As the offensive by the Kurdish-led Syrian Democratic Forces intensifie­d over the past days under the cover of airstrikes by the U.S.-led coalition, ISIL fighters withdrew south to areas east of the Euphrates River and west of SDF positions along the border with Iraq.

Among the villages still held by extremists in the enclave are Sousa, Buqaan, Shaafah, Baghouz and Shajla.

The latest push has also raised questions about the fate of ISIL leader and founder Abu Bakr al-Baghdadi who has not been seen in public since he announced his self-styled caliphate in 2014 from a mosque’s pulpit in the Iraqi city of Mosul. Last month, ISIL suffered a severe blow when the SDF said it captured Osama Owayed al-Saleh, a top aide to al-Baghdadi.

### Work instruction
Answer these questions from the excerpt on the offensive against ISIL.
1. Which force led by Kurds carried out the offensive?
2. Which five villages are named as still held by extremists in the enclave?
3. In what year and in which Iraqi city did Abu Bakr al-Baghdadi announce his self-styled caliphate?

### Provided records
Relaxed surfaces of LiReO4 (P-1)

Miller indices refer to the conventional cell with roughly a = 6.9 Å, b = 8.4 Å, c = 9.7 Å, alpha = 96.8°, beta = 106.9°, gamma = 101.5°. A slab's termination, or an adsorbate's site, needn't be the most stable one. Unless it was free, the lattice is the bulk crystal's, which may come from another functional.

A (010) slab (12 Li, 48 O and 12 Re atoms), relaxed in r2SCAN with the first 42 atoms held:
72
Lattice="6.9078 0 0 2.8226 9.2531 0 0 0 32.2412" pbc="T T F"
O 2.908 2.322 11.771
O 6.008 4.496 12.015
Li 7.295 8.337 12.005
O 2.516 8.061 12.093
O 5.295 8.749 12.073
O 2.225 4.995 12.175
O 4.757 0.616 13.303
O 7.185 6.749 13.285
O 0.6 1.338 13.449
Re 5.984 5.497 13.424
Li 2.724 1.181 13.485
O 4.437 6.24 13.543
Li 2.412 6.566 13.548
Re 6.166 0.691 14.321
O 2.999 2.92 14.538
O 6.263 4.543 14.829
O 9.374 8.361 14.915
O 2.258 5.526 15.272
O 2.546 0.091 15.358
O 5.81 1.714 15.649
Re 2.643 3.943 15.866
Li 2.312 7.32 16.638
O 7.195 7.647 16.644
O 1.301 3.296 16.737
Li 6.085 3.452 16.702
Re 5.648 8.389 16.763
O 4.052 4.018 16.883
O 4.446 7.137 16.901
O 9.407 8.892 18.012
O 6.337 5.138 18.113
O 2.208 5.826 18.094
O 2.801 0.138 18.171
Li 4.336 5.55 18.182
O 5.901 2.311 18.416
Re 7.762 5.336 19.083
Re 6.285 0.842 19.201
O 1.239 3.867 19.869
Li 2.804 0.628 20.103
O 4.339 6.04 20.113
O 4.932 0.352 20.19
O 0.803 1.04 20.171
O 7.463 6.539 20.273
O 6.965 7.812 7.375
O 1.986 6.059 8.402
O 6.086 5.511 8.728
Re 7.325 6.754 8.655
Li 3.948 5.797 8.806
O 3.857 4.22 9.947
O 4.18 7.312 9.925
O 7.968 3.613 10.06
Li 5.999 4.08 10.113
O 7.338 7.645 10.138
O 0.659 0.725 10.286
Re 2.507 3.787 10.982
Re 3.87 8.537 11.101
Li 1.048 2.726 21.436
O 5.531 8.269 21.407
O 3.046 2.105 21.494
Re 4.301 7.046 21.518
O 5.84 2.724 21.591
O 2.777 7.83 21.578
Li 7.664 8.064 21.794
Re 4.485 2.123 22.484
O 4.51 6.079 22.933
O 4.819 0.534 23.044
O 8.037 3.939 22.965
O 7.645 6.707 23.241
O 4.219 3.151 23.84
Re 7.844 5.227 24.098
Li 4.384 4.951 24.577
O 6.423 4.956 25.052
O 2.369 5.307 25.068

A (10-1) slab (12 Li, 48 O and 12 Re atoms), relaxed in r2SCAN with the first 32 atoms held:
72
Lattice="8.4109 0 0 -2.5098 9.7985 0 0 0 28.7049" pbc="T T F"
Li 0.013 7.404 11.831
O 4.294 9.114 11.852
O -1.134 5.742 12.364
Li 3.146 7.453 12.385
O 4.941 1.315 12.669
O 1.648 6.15 12.752
Re 1.443 4.443 12.971
O 2.98 3.721 13.205
O 4.72 6.45 13.338
O -0.454 8.437 13.54
Li 6.415 0.364 13.686
Re 6.146 5.554 13.681
O 5.735 3.901 13.835
O -0.047 0.402 14.099
Li 4.258 2.522 14.27
O 2.943 8.463 14.281
O 0.456 4.139 14.355
Re -1.012 9.64 14.635
O 2.62 1.147 14.662
O 6.833 6.137 15.164
O 5.877 1.45 15.332
O 1.679 6.44 15.835
Re 2.801 7.746 15.861
O 3.842 3.448 16.142
Li 0.04 5.065 16.226
O -1.154 8.922 16.215
O 4.346 7.185 16.397
O 6.974 3.686 16.661
Re 6.564 2.033 16.815
Li 6.294 7.222 16.81
O 2.243 8.949 16.956
O 7.99 1.137 17.158
O 1.381 6.588 7.407
O -1.369 7.163 7.601
Li 5.181 7.334 7.677
O 4.399 5.649 8.091
Re 0.166 7.229 8.421
O 0.548 8.858 8.782
O 4.794 8.607 9.058
O 2.976 3.717 9.617
Re 4.169 4.968 9.661
O 5.226 0.901 9.918
O 0.097 6.282 9.902
O 5.691 4.359 10.231
O -0.056 1.145 10.26
Li 1.513 2.452 10.282
Re 5.415 9.294 10.516
Li -0.858 4.778 10.691
O 3.654 6.219 10.726
O -1.578 8.419 10.924
O 2.668 1.208 11.077
Re 4.245 0.544 11.269
O 0.703 3.746 11.545
O 1.6 8.624 11.523
O 1.327 3.9 17.247
Re 2.862 3.202 17.543
O -0.624 6.373 17.821
O 2.616 1.512 17.895
Li 1.189 0.08 17.957
O 5.419 1.842 18.102
Li 4.319 0.204 18.578
O 5.863 8.435 18.688
O 3.542 4.018 18.909
O 0.261 8.788 19.069
Re 0.087 7.066 19.253
O 1.641 6.348 19.501
O 3.304 9.215 19.651
Li 3.238 5.495 20.02
Re 4.782 8.432 20.072
O -0.892 6.735 20.604
O 4.431 6.804 20.554
O 5.504 9.284 21.353

A (11-2) slab (18 Li, 72 O and 18 Re atoms), relaxed in r2SCAN with the first 46 atoms held:
108
Lattice="11.4383 0 0 -2.88 11.5423 0 0 0 27.5885" pbc="T T F"
O 2.984 3.374 11.329
Re 0.211 10.818 11.372
Li 9.262 0.371 11.514
O -0.862 4.891 11.509
O 5.589 4.846 11.626
O 7.309 0.651 12.042
O 2.321 0.606 12.159
Li 3.636 5.126 12.154
O 9.914 2.123 12.339
Re 9.807 6.221 12.296
O 0.386 9.528 12.488
O 3.621 9.531 12.644
Li 6.349 6.462 12.839
O 7.419 10.753 12.758
O 8.238 5.749 12.864
O 4.334 6.857 13.218
O 4.924 1.529 13.324
Li 2.9 2.325 13.275
O 0.957 3.026 13.339
Re 6.621 1.302 13.503
O -0.664 6.786 13.627
Re -0.671 2.689 13.741
O 7.364 2.82 13.823
O 6.993 8.175 13.765
Re 3.589 8.306 13.848
O 3.582 4.208 13.962
Re 7.736 9.692 14.086
O 1.961 7.968 14.25
Li 0.018 8.67 14.313
O -2.005 9.465 14.265
O 10.023 4.137 14.371
Li 8.007 4.532 14.75
O 6.119 5.246 14.725
O 6.938 0.241 14.83
O 10.736 1.463 14.944
O 2.532 1.466 15.101
O 4.443 8.871 15.249
Re 4.55 4.773 15.293
Li -0.717 5.868 15.435
O 0.597 10.388 15.43
O 7.048 10.343 15.547
O 8.768 6.148 15.962
O 3.781 6.103 16.079
Li 5.095 10.623 16.074
Re 2.708 0.176 16.216
O -0.065 7.62 16.26
O 7.878 2.127 7.361
O 6.237 11.19 7.578
Li 4.768 6.543 7.82
O 2.927 6.827 8.119
Re 8.214 0.832 8.416
O 5.604 8.154 8.37
O 2.437 4.067 8.676
O 5.754 5.276 8.815
O 6.698 0.139 8.963
O 8.159 8.959 9.222
O 3.017 1.41 9.29
Li 4.97 0.969 9.365
O 0.48 7.586 9.359
Re 2.183 7.369 9.583
Li -1.35 8.504 9.581
Re 6.529 8.717 9.715
O 9.147 1.445 9.773
O 5.719 2.677 9.855
Re 2.222 2.853 9.852
O 2.906 8.874 9.99
O 0.527 2.595 10.083
Re 6.276 4.282 10.13
O -0.746 10.248 10.057
O 7.992 4.271 10.226
O 5.826 10.17 10.38
Li 10.066 3.057 10.52
Li 3.694 10.551 10.778
O 1.802 11.29 10.841
O 2.51 6.264 10.875
O 6.504 7.498 10.931
O -1.82 7.513 11.182
O 4.738 3.481 16.407
O 7.853 3.496 16.657
O 0.409 4.73 16.713
O -1.763 11.247 16.747
Li 10.663 0.443 16.81
Li 4.291 7.937 17.068
O 8.531 0.824 17.209
O 6.365 6.723 17.363
O 3.665 0.746 17.532
Re 8.08 6.713 17.459
O 2.392 8.399 17.506
O 0.012 2.12 17.598
Re 0.697 8.141 17.737
O 8.638 8.318 17.734
O 5.21 9.549 17.816
Re 7.828 2.277 17.873
Li 4.268 2.49 18.007
Re 0.735 3.625 18.006
O 2.438 3.409 18.23
Li -2.052 10.025 18.224
O -0.098 9.584 18.298
O 6.198 2.035 18.367
O 7.659 10.855 18.625
O 8.603 5.718 18.774
O 0.482 6.927 18.913
O 8.753 2.84 19.218
Re 6.142 10.162 19.172
O -0.008 4.167 19.469
Li 9.589 4.451 19.769
O 5.24 11.347 20.01
O 6.479 8.867 20.227

A (12-3) slab (30 Li, 120 O and 30 Re atoms), relaxed in r2SCAN with the first 90 atoms held:
180
Lattice="11.4383 0 0 -1.4207 17.4846 0 0 0 29.6053" pbc="T T F"
O 7.96 4.898 11.483
O 8.823 9.87 11.549
Re 8.08 8.319 11.577
O 5.902 16.087 11.582
O 0.044 11.276 11.788
Re 2.708 1.594 11.886
O 7.578 12.436 11.884
Li 7.975 0.495 11.993
Li 9.467 11.747 12.068
Li 10.689 1.95 12.361
Li 0.742 13.202 12.436
O 1.139 1.261 12.545
Re 6.009 12.103 12.543
O 8.673 2.42 12.642
O 1.394 15.094 12.847
O -0.106 3.827 12.88
Re 7.929 3.973 12.931
Re 0.637 5.378 12.852
O 0.757 8.799 12.946
O 10.227 13.593 12.887
O 5.24 13.575 13.011
O 3.675 2.442 13.057
O 2.334 5.197 13.077
O 8.397 7.582 13.109
O 3.992 8.837 13.098
Li 4.357 4.432 13.303
O 6.301 3.735 13.398
O 3.876 16.198 13.619
Li 5.819 15.501 13.714
O 6.185 11.096 13.919
O 1.779 12.35 13.909
O 7.842 14.736 13.94
O 7.922 0.006 13.961
O 4.936 6.357 14.006
O -0.051 6.339 14.13
O 9.42 11.134 14.072
Re 2.248 15.96 14.086
O -1.156 16.106 14.137
O 8.782 4.838 14.17
Re 9.539 14.555 14.165
O 2.924 0.028 14.376
O 10.458 1.188 14.472
Re 4.167 7.83 14.474
Li 9.434 6.731 14.581
Li 0.908 0.498 14.656
Li 0.71 8.186 14.949
Li 3.622 1.953 15.024
Re 8.889 0.854 15.131
O 2.598 7.497 15.133
O 10.132 8.657 15.23
O 4.274 3.846 15.435
Re 2.096 11.614 15.44
O 1.669 2.345 15.476
O 1.353 10.063 15.468
Re 9.388 10.209 15.519
O 2.216 15.035 15.534
O 8.12 2.327 15.599
O 5.135 8.679 15.645
O 3.794 11.433 15.665
O 9.856 13.819 15.697
O 5.451 15.073 15.686
Li 5.817 10.668 15.891
O 7.76 9.971 15.986
O 6.756 4.95 16.207
Li 8.699 4.252 16.302
O 4.659 1.102 16.497
O 10.722 3.488 16.528
O 9.381 6.242 16.549
O 7.644 17.332 16.507
O 6.396 12.594 16.594
Re 5.128 4.711 16.674
O 1.724 4.857 16.725
O 1.408 12.576 16.718
O -0.559 17.37 16.66
Re 0.981 3.306 16.753
O 10.242 11.075 16.758
O 4.383 6.264 16.964
O 0.479 7.424 17.06
Re 5.626 14.066 17.062
Li 2.368 6.734 17.244
Li -0.545 12.967 17.169
Li 2.169 14.422 17.537
Li 5.081 8.19 17.612
Re 10.349 7.091 17.719
O 4.058 13.733 17.721
O 0.153 14.893 17.818
Re 4.976 0.366 18.028
O 5.733 10.082 18.023
O 5.096 3.787 18.122
O 2.813 16.299 18.056
Li 9.191 1.055 7.418
O 10.028 2.77 7.543
O 7.335 1.339 7.673
O -0.569 13.995 7.977
O 1.087 3.769 8.325
O 10.211 0.002 8.607
O 4.912 2.443 8.702
Li 3.052 3.395 8.796
Re 10.868 3.648 8.776
O 3.649 5.212 8.786
O 0.558 11.584 8.79
O 5.379 16.228 8.841
Re 6.607 2.223 8.969
O 7.39 3.756 9.018
O 10.163 5.235 8.961
O 6.196 6.309 9.305
Re -0.298 12.967 9.31
Li 7.999 5.564 9.608
Li 10.696 6.997 9.935
Re 4.619 6.038 9.958
O 9.592 12.484 9.973
O 5.922 13.743 9.993
Re 9.219 16.761 10.119
Li 7.87 13.346 10.187
O 8.574 15.166 10.182
Re 5.144 15.279 10.237
O 10.752 2.779 10.254
O 8.772 7.347 10.3
O 3.879 7.548 10.345
O -0.056 8.813 10.277
O -0.51 16.695 10.277
O 6.895 1.423 10.476
O 2.53 2.597 10.502
O 0.647 13.843 10.505
O 3.446 15.088 10.505
Li 1.548 15.578 10.862
O 2.409 9.961 11.005
Li 4.311 9.342 11.212
O 0.313 6.095 11.313
O 3.472 0.118 11.426
O 9.957 0.2 11.426
O 4.733 5.041 11.36
O 6.386 8.504 11.366
O 5.049 11.231 11.409
Re 0.784 9.719 11.486
Re -0.587 16.45 18.119
O 6.67 0.181 18.24
O 8.324 3.644 18.245
O 3.099 8.484 18.179
O 9.584 8.566 18.179
O 6.586 14.938 18.196
O 1.305 2.589 18.293
Li 7.325 16.827 18.393
O 9.226 16.208 18.6
Li 10.088 10.591 18.743
O 10.526 6.087 19.103
O 6.162 7.261 19.129
O 8.19 11.081 19.1
O -0.45 12.326 19.1
O 9.178 1.137 19.26
O 4.285 1.338 19.305
O 0.708 9.474 19.328
O 0.254 17.356 19.329
O 2.305 5.905 19.351
Re 6.492 10.89 19.368
O 3.062 11.003 19.423
Li 3.766 12.823 19.419
Re 2.416 9.408 19.486
Re 8.438 2.646 19.647
O 5.713 12.426 19.612
O 2.044 13.685 19.632
Li 2.36 1.688 19.671
Li 5.057 3.121 19.998
O 6.861 2.376 20.3
Re 0.496 13.202 20.295
O 2.894 3.449 20.644
O 5.666 4.928 20.588
Re 6.449 6.461 20.636
O 9.407 3.472 20.82
Re 2.188 5.036 20.83
Li 10.004 5.29 20.81
O 6.257 9.941 20.764
O -0.36 14.585 20.816
O 8.145 6.241 20.904
O 2.845 8.683 20.998
O 0.531 4.916 21.28
O 0.766 12.174 21.628
O 5.721 7.345 21.933
O 3.028 5.914 22.062
Li 3.866 7.629 22.187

### Answer section
1. The Syrian Democratic Forces (SDF).
2. Sousa, Buqaan, Shaafah, Baghouz and Shajla.
3. In 2014, in Mosul.